I would suggest you to write simple Java or Scala class in your IDE. Create SparkConf and SparkContext objects in your "SimpleApp.java".
SparkConf conf = new SparkConf().setAppName(appName).setMaster("local[2]");
JavaSparkContext sc = new JavaSparkContext(conf);
Once you run maven clean package
or maven package
it will create jar file in your project's target folder. If it doesn't then create a JAR file using following command. You can find the SimpleApp.class file in "target/classes" folder. cd to this directory.
jar cfve file.jar SimpleApp.class
Put this JAR file into your project in target directory. This JAR file contains the dependency of your SimpleApp class while submitting your job to Spark. I guess you have project structure like below.
simpleapp
- src/main/java
- org.apache.spark.examples
-SimpleApp.java
- lib
- dependent.jars (you can put all dependent jars inside lib directory)
- target
- simpleapp.jar (after compiling your source)
cd to your spark directory. I am using spark-1.4.0-bin-hadoop2.6. Your cmd looks like this.
spark-1.4.0-bin-hadoop2.6>
Start the master and worker using following commands.
spark-1.4.0-bin-hadoop2.6> ./sbin/start-all.sh
If this does not work then start master and slaves separately.
spark-1.4.0-bin-hadoop2.6> ./sbin/start-master.sh
spark-1.4.0-bin-hadoop2.6> ./sbin/start-slaves.sh
Submit your spark program using Spark Submit.

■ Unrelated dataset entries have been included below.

MgB2O3F2 (P21); HSE06; calculated least direct gap: 9.24 eV
GaY2N3 (Pnma); r2SCAN; calculated least direct gap: 1.13 eV
ThAl2CaO6 (Pmn21); r2SCAN; calculated least direct gap: 5.54 eV
HfAg2SiO5 (Cmcm); r2SCAN; calculated least direct gap: 1.43 eV
Li3SrCuS3 (R3m); HSE06; calculated least direct gap: 3.16 eV
Cu2HoO4 (C2/c); HSE06 (remark: 4f levels left out); calculated least direct gap: 2.15 eV
Mg2V3S5 (C2/m); HSE06; calculated least direct gap: 3.24 eV
B2 cesium auride; HSE06; calculated least direct gap: 1.82 eV; calculated band gap with spin-orbit coupling: 1.14 eV [measured: optical gap 2.5 eV (strong excitonic absorption threshold, weaker absorption at lower energies, optical absorption)]
double perovskite Ba2MnWO6 (Fm-3m); r²SCAN+U; calculated least direct gap: 2.43 eV
fergusonite YNbO4 (C2/c); HSE06; calculated least direct gap: 5.38 eV; calculated band gap with spin-orbit coupling: 5.24 eV [measured: band gap 4.55 eV (monoclinic fergusonite, powder, UV-vis diffuse reflectance), optical gap 4.4 eV (luminescence excitation spectrum)]
LiK2RbGe2Si2 (Pnma); HSE06; calculated least direct gap: 1.88 eV; calculated band gap with spin-orbit coupling: 1.86 eV
Ca3Cu8O11 (Ama2); r²SCAN+U+rVV10; calculated least direct gap: 0.65 eV
Sc2Ca2O5 (P21/m); r2SCAN; calculated least direct gap: 3.34 eV
TcNd6O12 (R-3); HSE06 (remark: 4f levels left out); calculated least direct gap: 1.63 eV
VSe5 (C2); HSE06; calculated least direct gap: 1.77 eV
CuAgSF6 (P-1); r²SCAN+rVV10; calculated least direct gap: 0.61 eV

If you have structure like I explained then pass this argument in class.
--class org.apache.spark.examples.SimpleApp
else
--class SimpleApp
Finally submit your spark program through spark submit.
spark-1.4.0-bin-hadoop2.6>./bin/spark-submit --class SimpleApp --master local[2] /PATH-TO-YOUR-PROJECT-DIRECTORY/target/file.jar
Here I have used local[2] as a master so my program will run on two threads but you can pass your master URL in --master as a --master spark://YOUR-HOSTNAME:7077
Port number 7077 is a default port number for Master URL.